_Task prompt_
Using the abstract on the magnetic Ginzburg–Landau equation, answer these questions:
1. What value does \(|\psi |\) approach as \(|x|\rightarrow +\infty\)?
2. What kind of parameter is \(\lambda\)?
3. By what type of arguments is the result proved?

_Extract to read_
⟨

Local uniqueness of the magnetic Ginzburg–Landau equation

Abstract

In this paper, we consider the magnetic Ginzburg–Landau equation:

$$\begin{aligned} \left\{ \begin{aligned}-\Delta _A \psi +\frac{\lambda }{2}(|\psi |^2-1)\psi =0\quad \text {in }{\mathbb {R}}^2,\\ \nabla \times \nabla \times A+\text {Im}({\overline{\psi }}\nabla _{A}\psi )=0\quad \text {in }{\mathbb {R}}^2,\\ |\psi |\rightarrow 1\quad \text {as }|x|\rightarrow +\infty , \end{aligned}\right. \end{aligned}$$

where \(\lambda >1\) is a coupling parameter, \(\nabla _A=\nabla -iA\) and \(\Delta _A=\nabla _A\cdot \nabla _A\) are, respectively, the covariant gradient and Laplacian. We prove, by perturbation arguments, that the only possible minimizer of the magnetic Ginzburg–Landau functional with degree 1 is the radial solution for \(\lambda \) sufficiently close to 1.

⟩

_Given data_
⟨

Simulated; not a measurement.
{"formula": "Pa3Pd2Si4", "space_group": "C2/m", "property": "orbital make-up of the electronic states", "method": {"name": "r²SCAN, with Löwdin's projections of the states", "program": "our DFT code", "known_error": "In our tests on 61 crystals, our DFT code and VASP agreed within 0.05 eV on a centre and 1 point on a share nine times in ten, but another choice of orbitals often changes a share by 10 to 60% of itself, and typically moves a centre by 0.1 eV, or by 0.3 for an early metal's d and 0.7 for a metal's p."}, "notes": ["Our DFT code projects the states on free atoms' orbitals, made orthogonal by Löwdin's method, and our own script averages over energy, so counts and shares are approximate.", "A shell's centre is the mean energy of the middle 80% of its filled states, over all its element's atoms, and its marks are the means around their 10% and 90% points. Its count includes its share of the bonds, so a formally empty shell has one too.", "Energies are from the Fermi level, and states are counted down to −12 eV, or −17 for Pa 6d and Si 3p. A shell may have gaps between its marks, so its centre is a mean and needn't be a level. Weight in a distant band can pull a mark far out, and the centre too.", "In reality the 5f states of Pa are much changed by spin–orbit coupling and by correlation, which are left out, so their figures are only a rough guide.", "Densities of states are of both spins, and are converged to about 5%, except beside narrow peaks and in dips. Those at the Fermi level are averaged over about 0.1 eV, so beside a steep edge they take in its tail.", "The rest of the states lies in shells that aren't named, such as most elements' outer s, or in no orbital, as between the atoms. Most metals' empty p shells aren't projected on, so their neighbours' counts and shares take in part of that weight.", "The d shell of Pa is wide enough to take in part of the neighbours' states, so its weight in the filled states and at the Fermi level can be too high.", "The remaining notes are on the crystal's structure and ground state.", "Few compounds of Pa have been made, so a missing competing phase is likelier than usual.", "DFT can miss strong correlation in the 5f bands of protactinium, so the real states at the Fermi level may be quite different."], "values": {"filled_shells": {"Pa 6d": {"electrons_per_atom": 3.2, "centre_eV": -2.89, "lower_mark_eV": -7.9, "upper_mark_eV": -0.5}, "Pa 5f": {"electrons_per_atom": 1.5, "centre_eV": -1.24, "lower_mark_eV": -4.3, "upper_mark_eV": -0.1}, "Pd 4d": {"electrons_per_atom": 9.1, "centre_eV": -4.4, "lower_mark_eV": -5.8, "upper_mark_eV": -2.5}, "Si 3p": {"electrons_per_atom": 2.7, "centre_eV": -3.42, "lower_mark_eV": -6.8, "upper_mark_eV": -1.1}}, "states_at_the_fermi_level_per_eV_per_atom": 0.86, "mean_states_per_eV_per_atom_in_ranges_from_the_fermi_level": {"−1.5 to 0 eV": 0.68, "−0.3 to 0 eV": 0.76, "0 to 0.3 eV": 1.24, "0 to 1.5 eV": 2.87}, "shares_at_the_fermi_level_percent": {"Pa 5f": 70, "Pa 6d": 18, "Si 3p": 5, "Pd 4d": 3, "the rest": 5}, "states_at_the_fermi_level_per_eV_per_atom_of_its_element": {"Pa 6d": 0.46, "Pa 5f": 1.79, "Pd 4d": 0.1, "Si 3p": 0.097}}, "structure": {"cell": {"a": 10.563, "b": 4.138, "c": 8.118, "beta": 103.05}, "sites": [["Pa", "2a", 0, 0, 0], ["Pa", "4i", 0.3362, 0, 0.3238], ["Pd", "4i", 0.3823, 0, 0.7148], ["Si", "4i", 0.0601, 0, 0.396], ["Si", "4i", 0.278, 0, 0.9478]], "relaxed_in": "r²SCAN", "starting_structure": "a calculated one from the Alexandria database"}, "ground_state": {"method": "r²SCAN", "program": "our DFT code", "energy_above_hull_meV_per_atom": 0, "magnetic_order": "none"}, "notes_on_the_results": {"notes": ["Within 1.5 eV of the Fermi level the density of states, per eV and atom and averaged over about 0.1 eV, is highest (6.15) at +0.80 eV. It stays above half of that from +0.48 to +1.08 eV. Within 1.5 eV of the Fermi level it is lowest (0.50) at −1.25 eV."]}, "run_times": {"this_property": ["Our DFT code, r²SCAN single point with density of states (9 atoms, 405 k-points, 2,601-point k-mesh for the density of states): 52 s on 16 vCPUs (Intel Xeon)."]}}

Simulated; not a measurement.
{"formula": "LuV0.25P0.75O4", "space_group": "I4_1/amd", "property": "random alloy", "of": {"alloy": "LuV1-xPxO4", "x": 0.75}, "method": {"name": "r²SCAN on a special quasirandom cell of 96 atoms, at 0 K and without the entropy of mixing; the gap is HSE06's without spin–orbit coupling, self-consistent on one k-point, plus what a dense mesh adds in the end members, and with degenerate band edges averaged", "program": "The DFT code, and icet 4.0 for the arrangement"}, "notes": ["In our tests two codes' mixing energies differed by up to 1.3 meV per atom, which here would be 0.04 eV in the interaction parameter.", "The cell holds only 4 V atoms, so it is a rough stand-in for a random alloy.", "The distances are means over each shared site's 4 nearest atoms."], "caution": "Some of these results are doubtful; see the notes after them.", "structure": {"origin_choice": 2, "cell": {"a": 6.853, "c": 6.021}, "sites": [["Lu", "4a", 0, 0.75, 0.125], [{"V": 0.25, "P": 0.75}, "4b", 0, 0.25, 0.375], ["O", "16h", 0, 0.0709, 0.2094]], "relaxed_in": "r²SCAN", "starting_structure": "one between the relaxed LuVO4 and LuPO4, both begun in the structure of LuVO4, which is a measured one from the Crystallography Open Database"}, "values": {"band_gap_eV": 5.01, "band_gap_with_spin_orbit_eV": 5.01, "gap_type": null, "bowing_at_this_x_eV": null, "end_members_gaps_in_this_structure_eV": {"LuVO4": 4.48, "LuPO4": 8.03}, "mixing_energy_meV_per_atom": 3.6, "interaction_parameter_eV_per_shared_site": 0.115, "formation_energy_eV_per_atom": -3.254, "density_g_per_cm3": 6.46, "volume_Å3_per_atom": 11.78, "volume_above_vegards_law_percent": 0.1, "mean_nearest_neighbour_distances_Å": {"V–O": 1.7, "P–O": 1.54}}, "ground_state": {"method": "r²SCAN", "program": "dft", "energy_above_hull_meV_per_atom": 4}, "notes_on_the_results": {"notes": ["The conduction bottom has only 31% of its weight at Γ, unlike an end member's, so the gap counts as neither direct nor indirect. It may be narrower in a larger cell.", "The bowing has no value, since a band edge is unlike the end members'. Taken as they stand, the gaps would give 11.35 eV.", "The structure is the supercell's average, in LuVO4's symmetry, and the atoms lie up to 0.14 Å from its sites. A learned potential took the relaxation's first steps, and DFT finished it.", "The formation energy is relative to hcp Lu (ferromagnetic in r²SCAN, unlike the real metal; the moments lower that metal by about 25 meV per Lu atom), black P (measured enthalpies usually start from red P or else from white P, which lies higher), bcc V and O₂ molecules."], "on_the_method": {"known_error": "In our tests on 35 oxides of early transition metals to which it gave over 4 eV, HSE06's gap was always wider than the measured one, mostly an edge of absorption, by 1.0 eV on average."}}, "run_times": {"this_property": ["r²SCAN single point, 2 runs (12 atoms): 7 s (4×4×4 k-mesh, spin-polarised) and 7 s (256 k-points) on 4 vCPUs.", "r²SCAN relaxation (12 atoms, 4×4×4 k-mesh, 5 steps): 8 s on 4 vCPUs (AMD EPYC 9R45).", "r²SCAN single point with band energies, 2 runs (12 atoms, 4×4×4 k-mesh): 4 s (bands at 4 k-points) and 6 s (bands at 60 k-points) on 4 vCPUs (AMD EPYC).", "The learned potential PET-MAD, first guess at the structure, which DFT may not use (12 atoms): 13 s on 4 vCPUs (AMD EPYC).", "r²SCAN single point, 4 runs (12 atoms): from 6 s (4×4×4 k-mesh) to 10 s (256 k-points) on 4 vCPUs (AMD EPYC), summing to 31 s.", "r²SCAN relaxation (12 atoms, 4×4×4 k-mesh, 5 steps): 9 s on 4 vCPUs (AMD EPYC).", "r²SCAN relaxation (96 atoms, 2×2×2 k-mesh, 4 steps): 44 s on 16 vCPUs (AMD EPYC).", "r²SCAN single point with band energies, 4 runs (12 atoms): from 5 s (2×2×2 k-mesh, bands at 3 k-points) to 9 s (4×4×4 k-mesh, bands at 50 k-points) on 4 vCPUs (AMD EPYC), summing to 25 s.", "r²SCAN single point with band energies (96 atoms, 1 k-point, bands at 4 k-points): 21 s on 16 vCPUs (AMD EPYC).", "The learned potential PET-MAD, relaxations of the shaken end members, with the choice of their supercell (96 atoms): 52 s on 4 vCPUs (AMD EPYC).", "HSE06 single point with band energies, 4 runs (12 atoms, bands at 3 k-points): from 11 s (32 k-points) to 16 s (2×2×2 k-mesh) on 16 vCPUs (AMD EPYC), summing to 54 s.", "icet and the learned potential PET-MAD, search for a special quasirandom structure, and its relaxation to start DFT from (96 atoms): 33 s on 4 vCPUs (Intel Xeon).", "r²SCAN+SOC single point with band energies, 2 runs (12 atoms, 2×2×2 k-mesh, bands at 3 k-points): 8 to 11 s each on 4 vCPUs (AMD EPYC).", "HSE06 single point with unfolded bands (96 atoms, 1 k-point, bands at 3 k-points): 18 min on 16 vCPUs (AMD EPYC).", "Together these used 5.6 vCPU-hours.", "Its runs, timed or not, include those on its pure end members."]}}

⟩

_Written response_
1. 1
2. A coupling parameter
3. Perturbation arguments